(TASKS TO PERFORM)
**a.** In the ControlNet custom resolution thread, what training batch size is set in the command that the first poster tried?
**b.** Using the ControlNet custom resolution thread, explain why both dimensions of the input size have to be a multiple of 64. Keep it to one or two sentences.

Segment Start: SOURCE DOCUMENT

ControlNet Custom resolution dataset, ex 1024 x 768?

Is it possible to train with a custom resolution dataset, ex 1024 x 768? I tried something like this, but didn't work:

accelerate launch train_controlnet.py --pretrained_model_name_or_path=$MODEL_DIR --output_dir=$OUTPUT_DIR --dataset_name=fusing/fill50k *--resolution=1024x768 * --learning_rate=1e-5 --validation_image "./conditioning_image_1.png" "./conditioning_image_2.png" --validation_prompt "red circle with blue background" "cyan circle with brown floral background" --train_batch_size=4

thanks!

Apr 10 '23 10:04 alelordelo

the dimensions should be multiple of 64..

Apr 26 '23 15:04 engrmusawarali

the dimensions should be multiple of 64..

But the question is how to deal with the dataset in which the images' width and height are not equal, e.g., 1024 x 768. IF we resize the images to 512 x 512, then how to upscale the images to the original sizes? These are the questions I'm facing with.

Jul 03 '23 02:07 NorthSummer

Both of the dimensions of the input size must be multiple of 64, because its performs the convolutions on input and concatenates the condition to the adapter. Regarding upscaling I don't know, you can either crop the input images and resize the input images while preserving the aspect ratio.

Jul 03 '23 10:07 engrmusawarali

also see here https://github.com/lllyasviel/ControlNet/issues/365

Sep 17 '23 08:09 geroldmeisinger

So the model only accept that the input images are all the same size? My data set is guaranteed to be a multiple of 64 in width and height (obtained from the canny preprocessing codes in this repository), but an error is reported： RuntimeError: stack expects each tensor to be equal size, but got [512, 896, 3] at entry 0 and [512, 1152, 3] at entry 1

Mar 30 '24 07:03 remember00000

Segment End: SOURCE DOCUMENT
Segment Start: RECORDS SHOWN

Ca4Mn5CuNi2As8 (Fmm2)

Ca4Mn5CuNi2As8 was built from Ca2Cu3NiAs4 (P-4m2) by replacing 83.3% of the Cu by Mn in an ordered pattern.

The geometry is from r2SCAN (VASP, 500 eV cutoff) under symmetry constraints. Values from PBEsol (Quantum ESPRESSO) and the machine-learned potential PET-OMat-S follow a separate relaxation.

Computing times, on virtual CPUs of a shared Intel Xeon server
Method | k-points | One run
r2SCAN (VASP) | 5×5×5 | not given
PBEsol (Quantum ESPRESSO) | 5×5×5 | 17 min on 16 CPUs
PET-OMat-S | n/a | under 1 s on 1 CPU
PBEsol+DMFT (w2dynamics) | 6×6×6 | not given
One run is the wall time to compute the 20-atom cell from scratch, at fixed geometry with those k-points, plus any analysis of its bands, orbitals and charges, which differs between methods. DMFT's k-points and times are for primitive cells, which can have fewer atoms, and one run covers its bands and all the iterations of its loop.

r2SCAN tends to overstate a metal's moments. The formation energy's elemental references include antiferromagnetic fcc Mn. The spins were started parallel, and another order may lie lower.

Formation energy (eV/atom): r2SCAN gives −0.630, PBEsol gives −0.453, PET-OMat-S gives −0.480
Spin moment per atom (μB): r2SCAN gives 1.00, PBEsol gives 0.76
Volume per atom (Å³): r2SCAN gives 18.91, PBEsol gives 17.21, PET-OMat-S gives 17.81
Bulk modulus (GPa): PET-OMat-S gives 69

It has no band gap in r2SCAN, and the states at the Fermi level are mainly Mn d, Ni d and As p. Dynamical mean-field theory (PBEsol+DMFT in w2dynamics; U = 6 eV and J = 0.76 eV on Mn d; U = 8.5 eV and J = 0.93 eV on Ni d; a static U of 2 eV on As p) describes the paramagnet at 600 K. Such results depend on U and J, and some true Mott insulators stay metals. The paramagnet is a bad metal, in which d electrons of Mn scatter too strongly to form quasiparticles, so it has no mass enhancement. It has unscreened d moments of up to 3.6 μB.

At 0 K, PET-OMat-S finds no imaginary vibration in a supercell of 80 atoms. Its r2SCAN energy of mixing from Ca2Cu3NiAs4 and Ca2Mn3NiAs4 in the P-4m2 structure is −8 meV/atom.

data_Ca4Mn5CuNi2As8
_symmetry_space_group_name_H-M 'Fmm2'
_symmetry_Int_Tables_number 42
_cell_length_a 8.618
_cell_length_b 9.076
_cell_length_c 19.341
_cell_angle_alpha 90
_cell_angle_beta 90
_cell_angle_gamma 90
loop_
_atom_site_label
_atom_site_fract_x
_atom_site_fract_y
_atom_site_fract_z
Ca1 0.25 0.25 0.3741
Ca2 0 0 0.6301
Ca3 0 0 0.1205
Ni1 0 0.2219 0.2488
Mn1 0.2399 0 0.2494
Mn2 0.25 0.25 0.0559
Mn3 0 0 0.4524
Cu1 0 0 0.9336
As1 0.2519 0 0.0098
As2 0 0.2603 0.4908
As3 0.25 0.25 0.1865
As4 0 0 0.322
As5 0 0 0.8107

Segment End: RECORDS SHOWN
Segment Start: RECORDS SHOWN

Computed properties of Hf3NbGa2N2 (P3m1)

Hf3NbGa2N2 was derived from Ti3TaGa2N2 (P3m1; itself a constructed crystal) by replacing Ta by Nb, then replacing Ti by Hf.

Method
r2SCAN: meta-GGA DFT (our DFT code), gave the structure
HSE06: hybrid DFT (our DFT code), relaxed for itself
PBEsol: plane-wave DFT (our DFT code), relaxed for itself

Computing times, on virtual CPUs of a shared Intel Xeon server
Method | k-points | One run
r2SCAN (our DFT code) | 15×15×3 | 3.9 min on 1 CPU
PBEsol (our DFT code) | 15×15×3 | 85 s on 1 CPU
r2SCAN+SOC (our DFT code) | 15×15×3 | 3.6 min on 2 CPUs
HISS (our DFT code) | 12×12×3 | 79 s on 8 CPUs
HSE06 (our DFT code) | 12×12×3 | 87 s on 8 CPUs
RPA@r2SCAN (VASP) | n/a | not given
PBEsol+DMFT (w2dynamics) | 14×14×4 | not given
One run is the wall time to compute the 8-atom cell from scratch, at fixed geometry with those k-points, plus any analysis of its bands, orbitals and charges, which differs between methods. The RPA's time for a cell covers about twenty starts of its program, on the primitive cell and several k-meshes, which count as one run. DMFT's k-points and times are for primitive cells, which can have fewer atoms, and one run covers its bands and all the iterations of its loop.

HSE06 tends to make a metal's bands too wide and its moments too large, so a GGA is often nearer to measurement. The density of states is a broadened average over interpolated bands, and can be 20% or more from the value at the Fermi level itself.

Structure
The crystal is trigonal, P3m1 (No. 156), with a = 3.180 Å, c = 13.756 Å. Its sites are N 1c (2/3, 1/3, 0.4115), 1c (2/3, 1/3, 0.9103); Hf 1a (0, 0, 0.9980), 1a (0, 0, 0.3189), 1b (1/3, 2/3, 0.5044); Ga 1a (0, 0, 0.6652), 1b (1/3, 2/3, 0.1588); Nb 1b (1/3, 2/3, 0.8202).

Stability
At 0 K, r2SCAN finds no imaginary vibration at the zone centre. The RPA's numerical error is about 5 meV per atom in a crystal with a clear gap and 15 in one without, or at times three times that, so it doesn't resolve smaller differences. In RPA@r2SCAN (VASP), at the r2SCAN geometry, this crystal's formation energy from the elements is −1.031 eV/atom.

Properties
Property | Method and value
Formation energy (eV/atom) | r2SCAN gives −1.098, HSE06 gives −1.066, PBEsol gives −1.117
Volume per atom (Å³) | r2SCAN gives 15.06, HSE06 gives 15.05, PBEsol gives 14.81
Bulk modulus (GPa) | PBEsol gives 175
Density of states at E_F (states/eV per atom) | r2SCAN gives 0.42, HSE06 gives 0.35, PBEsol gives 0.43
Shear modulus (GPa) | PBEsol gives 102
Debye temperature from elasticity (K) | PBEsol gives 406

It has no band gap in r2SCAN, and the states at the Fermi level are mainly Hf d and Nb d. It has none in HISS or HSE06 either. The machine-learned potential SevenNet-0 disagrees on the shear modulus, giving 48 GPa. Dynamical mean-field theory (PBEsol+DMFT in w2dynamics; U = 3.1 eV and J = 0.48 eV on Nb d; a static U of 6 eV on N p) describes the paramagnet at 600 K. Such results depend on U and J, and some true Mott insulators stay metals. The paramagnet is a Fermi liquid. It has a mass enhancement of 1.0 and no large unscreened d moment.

Segment End: RECORDS SHOWN

(RESULTS FOR EACH TASK)
**a.** 4

**b.** Both dimensions must be a multiple of 64 because convolutions are performed on the input and the condition is concatenated to the adapter.